Banks have placed big bets that personalization, sleek digital capabilities and competitive prices will entice the roughly 1 in 5 customers who plan to leave their existing provider in the next year to open accounts at new institutions. Recent Morning Consult data indicates, however, that they’re missing the No. 1 reason that customers switch: data protection.
Behind protection of data, consumers put “prices and fees” as second in line for the reasons they switch banks, making it twice as important as the average reason in the Max Difference Scaling (MaxDiff) analysis.
There are many factors that go into the decision to switch banks, however, and asking consumers to pinpoint their top reason among a litany of factors won’t deliver reliable results. That’s where MaxDiff analysis comes in: It is a discrete choice methodology which asks respondents to make a series of forced choice responses about a larger list of like-type variables.
In a Morning Consult MaxDiff analysis of nearly 20 factors frequently associated with switching banks, consumers were three times more likely to choose “protection of customers’ data” as the most important factor in deciding to switch to a provider than the average factor. (Note: Data protection is also the top driver of trust in financial services institutions.)
Respondents were more than twice as likely on average to select prices and fees as the most important factor, which should be a concerning signal of commoditization to bank leaders.
Analysis of the data also found that many bank marketers are focusing on the wrong things in tempting customers to switch. Banks’ impact on local communities and the ease of switching are of low importance to consumers when deciding to move providers.
The big takeaway: Banking leaders must reevaluate their acquisition marketing strategy to incorporate what’s top of mind for customers when they switch: the protection of customers’ data. But this doesn’t mean that marketers need to start from scratch on their marketing materials.

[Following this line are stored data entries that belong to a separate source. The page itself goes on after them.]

{"compound": "Ag2ZnSiO4", "space_group": "I-4", "method": "ML-r2SCAN shifted to the HSE06 gap", "predicted onset above band gap [eV]": 0.629}
{"compound": "monoclinic Be4MgCaP4", "space_group": "P2/m, monoclinic", "method": "ML-r2SCAN shifted to the HSE06 gap", "predicted onset above band gap [eV]": 1.115}
{"compound": "orthorhombic Ti2BaNa2Si4O14", "space_group": "Ima2, orthorhombic", "method": "ML-r2SCAN shifted to the HSE06 gap", "predicted onset above band gap [eV]": 0.077}
{"compound": "orthorhombic TiBa7N6", "space_group": "Pbcn, orthorhombic", "method": "ML-r2SCAN shifted to the HSE06 gap", "predicted onset above band gap [eV]": 0.298}
{"compound": "monoclinic BiNa3F6", "space_group": "P21/c, monoclinic", "method": "ML-r2SCAN shifted to the HSE06 gap", "predicted onset above band gap [eV]": 0.121}
{"compound": "monoclinic Sn6Rb2O13", "space_group": "C2/m, monoclinic", "method": "ML-r2SCAN shifted to the HSE06 gap", "predicted onset above band gap [eV]": 0.467}
{"compound": "TlLuGeS3", "space_group": "P21/m", "method": "ML-r2SCAN+rVV10 shifted to the HSE06 gap", "predicted onset above band gap [eV]": 0.271}
{"compound": "tetragonal GaZn4Al5Sb2O18", "space_group": "P4mm, tetragonal", "method": "ML-r2SCAN shifted to the HSE06 gap", "predicted onset above band gap [eV]": 0.678}
{"compound": "NiWSiO6", "space_group": "Cc", "method": "ML-r2SCAN+U shifted to the HSE06 gap", "predicted onset above band gap [eV]": 0.151}
{"compound": "monoclinic BiYO2S", "space_group": "P21/m, monoclinic", "method": "ML-r2SCAN shifted to the HSE06 gap + SOC", "predicted onset above band gap [eV]": 0.422}
{"compound": "hexagonal BiSr2LiTe", "space_group": "P63/mmc, hexagonal", "method": "ML-r2SCAN+rVV10 shifted to the HSE06 gap", "predicted onset above band gap [eV]": 0.647}
{"compound": "orthorhombic SrRu2S4O16", "space_group": "C2221, orthorhombic", "method": "ML-r2SCAN shifted to the HSE06 gap", "predicted onset above band gap [eV]": 0.048}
Crystal & Symmetry & Case & Functional & Remark & Result \\
\hline
Rb2Sn2O3 & R-3m & neutral O vacancy, O-rich & ML-r2SCAN meta-GGA & - & formation enthalpy 4.57 eV \\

Instead, they should anchor the protection of data and privacy to the bank’s mobile and digital capabilities, which are also key to consumers’ decisions to switch. This translates to promoting the protection of customers data when advertising banks’ online and mobile features or apps, and embedded language about privacy and protection not just in the fine print but on the masthead of the interfaces customers use.
It may not sound like the most exciting marketing strategy, but it will provide a level of comfort that could prevent attrition.
With millennials and Gen Z the most likely to say they have switched banks or plan to switch, banking leaders must prioritize their switching factors -- which are more heavily weighted towards online banking capabilities and less on price.
Generational differences in the definition of a “bank” further complicate things for financial institutions. For baby boomers, who rate “convenience of branch location” as their third most important bank attribute when considering switching, the bank is synonymous with its branches. But for younger generations, the “bank” is their phone, and they fittingly deprioritize physical locations.
The other big takeaway: Generation should dictate the what and where of banks’ marketing, but banks would be wise to weave language about protecting consumer data throughout each of its channels, not just for compliance purposes but for competitive differentiation. The clear communication of how customers’ data is protected and used can be the basis for a strong and lasting relationship, where consumers feel in control of the data they provide, and banks can use it to offer greater value.